Film - Watch films that are either funny or have positive messages like Bridesmaids.

 

Socialise - I know a lot of the time you'll want to stay in but really get out there. Meet new people, go on dates even if you don't necessarily like the person. The least you'll get is a new friend and a free dinner ;) Also, try to overwrite old memories you have with your ex with new ones with friends and rekindle old memories with them, by saying "...remember that time..." you'll be spending more time reminiscing about old memories with friends than you are reminiscing about old memories with your ex and it may even inspire your friends and yourself to do something new.

 

Hobby - Take up a new hobby or rekindle an old one. I'm focussing more on writing my blog and sewing. I've also started classes.

 

Cut Out Social Media - Try and minimise your internet presence. It's good for healing as you wont be over-thinking things and sabotaging yourself with misinterpretations but also good for your soul.

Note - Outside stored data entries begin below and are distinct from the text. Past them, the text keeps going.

Simulation summary

ScInSb$_2$Se$_6$ (R3m) was studied in r2SCAN+rVV10, where its electron effective mass equals 0.48 m_e.
Cs$_2$SnBrI$_3$ (Immm) was studied in r2SCAN+D3(BJ)-ATM, where its electron effective mass equals 0.14 m_e.
NaYRuH$_6$ (F$\bar{4}$3m) was studied in r²SCAN, where its electron effective mass equals 0.66 m_e.
Within vdW-DF2, AuBS$_2$ (I$\bar{4}$2d) is found to have an electron effective mass of 0.18 m_e.
Ca$_2$GeI$_6$ (R$\bar{3}$m) was studied in r2SCAN+D3(BJ), where its electron effective mass equals 0.38 m_e.
Within r²SCAN, KBC (P$\bar{6}$m2) is found to have an electron effective mass of 0.21 m_e.
CsKAg$_2$O$_4$ (C2) was studied in r²SCAN (remark: doubtful), where its electron effective mass equals 1.85 m_e.
Within r²SCAN, FrRbAg$_2$Te$_2$ (P$\bar{3}$m1) is found to have an electron effective mass of 0.10 m_e.
Within r²SCAN, Al$_4$SnSiTe$_2$ (I$\bar{4}$) (remark: doubtful) is found to have an electron effective mass of 0.36 m_e.
In$_3$AsS$_3$ (Cm) was studied in PBEsol (remark: doubtful: the gap is so narrow that the bands may be inverted), where its electron effective mass equals 0.09 m_e.
NaRbBi$_2$O$_4$ (C2) was studied in r2SCAN+D3(BJ)-ATM, where its electron effective mass equals 0.59 m_e.
Within LDA, Li$_3$TaS$_4$ (P$\bar{4}$3m) (remark: doubtful) is found to have an electron effective mass of 1.22 m_e.
Within HSE06, Hg2MgSTe2 (Cm) is found to have an electron effective mass of 0.09 m_e.
Within PBEsol, ScGaCu$_2$O$_4$ (P$\bar{3}$m1) ((1+1) SL) is found to have an electron effective mass of 0.47 m_e.
Zn$_6$Te$_5$O (P31m) was studied in r²SCAN, where its electron effective mass equals 0.11 m_e.
Cs2ThBr2Cl3I (Fmm2) was studied in PBEsol (remark: doubtful: two programs disagree under PBEsol), where its electron effective mass equals 2.08 m_e.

DFT results

[PBEsol] LaTiAl2O6 (space group R32), at 7.5 GPa: density of states within about 0.2 eV of the Fermi level = 0.274 states/eV per atom, spin polarisation near the Fermi level = 100 %, largest spin moment on one atom = 0.911 μB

HfTaNb2Ge2 in I4mm
functional: PET-MAD-S 1.6 (machine-learned potential)
remark: without LO-TO splitting
highest-frequency Γ mode without LO–TO splitting: 287 cm^-1

B8 barium oxide, +2.4% uniaxial strain along [1-100]
functional: rigid-ion Morse (force field)
remark: without LO-TO splitting
highest-frequency Γ mode without LO–TO splitting: 461 cm^-1
lab value: unstrained BaO (Fm-3m): highest zone-centre phonon 146 cm⁻¹ (infrared TO mode)

MgCd4O5 in I4/m, -1% biaxial strain in the (100) plane
functional: HSE
remark: without LO-TO splitting
highest-frequency Γ mode without LO–TO splitting: 453 cm^-1

Zr3S2Se4 in P-3m1, -2% biaxial strain in the (0001) plane
functional: GFN1-xTB (tight binding)
remark: doubtful: it relaxed to a cell whose proportions differ from the given one's by over 8%; without LO-TO splitting
highest-frequency Γ mode without LO–TO splitting: 282 cm^-1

Lately I've come to realise that I (and many others) have become so obsessed with how our lives appear to others (Instagram, FB, Twitter) that we forget to just live them rather than show them. I'd find myself buying new shoes and wanting to take a photo and showing everyone on Instagram which was also linked to my Twitter and FB. I forgot to just live my life. Also, I find that the more you know about someone via online presence, the less you have to speak to them about. I have all those accounts but I feel as though relying on them so much is a little juvenile of me.

 

Music - Pay more attention to the lyrics of a song. The majority of songs on the radio are to do with love and the majority of them are about break ups and heart break. Pick and choose wisely; those about the greatness of love (although nice) are not good for you right now so change the station. Those about heart break, pay more attention to the lyrics and they'll make you feel better. A good example is the latest song by Ellie Goulding, at one point she repeats "I'll give you everything you need", you feel crap hearing her repeat that...then she screams "But I don't think I need you!" and boom...you feel better.

 

Work - Focus more on your work and improve the quality of your work.

 

Get professional help - If you feel your OCD is having a significantly negative effect on relationships, get help. It took me 6 years for me to wake up and smell the coffee. I am now on a waiting list for CBT which is coincidentally known to help OCD. Message me for more details on this!

 

Sending love and hugs your way fellow UK-er!